Before them it was the Irish who were dehumanised across the board and before that they instilled self-hatred into young Native Americans, encouraged at gunpoint to “Kill the Indian and save the man.”

Iron Man II & III

Iron Man II (2009) saw an embittered Russian weapons maker turned super villain hired by Stark’s corporate rivals to facilitate an escalation in the arms race. The film takes a sly dig at Iranian, Chinese and North Korean attempts to build the Iron Man armour (understandable, since the US/Israel have been undermined by all three in real life).

Iron Man II is kind of a throwback to Cold War era propaganda, in that it celebrates sophisticated, free market Western enterprise (Tony Stark even patents a new element) and sneers at the clumsy, Asiatic incompetence of those mad Russian wannabes.

Robert Downey Jr plays the Iron Man
Robert Downey Jr plays the Iron Man

Iron Man III (2013) was a different kettle of fish, for the world is changing at such a pace, those five years, in socio-political terms, is like five decades in old time.

Writer/ director Shane Black subtly exposes the fraudulent “war on terror” via The Mandarin character and despite a groan-worthy jibe levelled at some women wearing the niqab, Iron Man 3 is generally more world-aware than its predecessors and the subplot about injured US veterans transformed into unstable, ticking time bombs, speaks for itself.

Iron Man 3 is still a big, dumb action movie as they all were, but its politics have, to a certain extent, been affected by US/Israeli defeats in Afghanistan, Palestine, Syria, Lebanon, China, Pakistan, Iran, Venezuela, North Korea and elsewhere.

America’s world failures

The Iron Man saga is a franchise that attempts to make sense of real world failure with fake world fantasy, an ectopic curiosity that harks back to a time when the US felt it had a grip on things. That even though they were simply hired henchmen, torturers and shabbos goy cannon fodder for their Israeli overlords, they would still be able to win quickly, fly home, have a cheeseburger washed down with a beer before watching the ball game on ESPN.

But the world has moved on. We’ve categorically rejected Israel’s stale smorgasbord of psychotic arguments served up with a side order of crazy. No one took a plate for the buffet and the punch bowls full of warm Kool-Aid with Matzo crumbs floating in it.

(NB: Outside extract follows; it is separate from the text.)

{"formula": "Hf-V-Pd compound HfV2Pd9", "sg": "I4/mmm, no. 139", "xc": "DFT (r2SCAN)", "volume [Å³ per atom]": 15.0}
{"formula": "SrGeF6", "sg": "R-3m", "xc": "DFT (r2SCAN)", "m*_DOS (electrons) [m₀]": 0.59, "conduction band effective density of states Nc at room temperature [cm^-3]": 1.1e+19, "energy separation between the two lowest conduction bands [eV]": 4.13, "hole effective mass [m₀]": 2.9, "hole DOS effective mass [m₀]": 3.4, "effective DOS Nv (T = 300 K) [cm^-3]": 1.6e+20}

The streamers are falling off the walls, the junkies are getting their stomachs pumped in the A&E as tumbleweeds roll by, there’s no need to say it because its obvious to all – the party’s over and no one had a good time.

I’m reminded of what George Carlin once said about the American dream: “That’s why they call it the American dream because you have to be asleep to believe it.”

For Iron Man represents something alluded to in Moore’s seminal graphic novel “Watchmen”, set in an alternative universe where America won the Vietnam war; a superhero black-ops agent called The Comedian sits in a Hanoi bar and muses over what would’ve happened if the US had lost the war: “I think it might’ve driven us crazy. Y’know, as a country.”

Iron Man attempts to push the theoretical logic of victory through superior firepower, but in reality the Zionist-controlled armed forces of over 42 nations led by the most militarily powerful country on Earth, were beaten to a bloody pulp by a humble Afghan schoolteacher named Umar.

It’s not for nothing that JINSA, AIPAC, the Pentagon, Mossad and the PNAC neo-cons are stuck between Iraq and a hard place in Helmand; it’s not for nothing that Hollywood has to pretend the last decade didn’t happen, or at least not in the way we all know it did.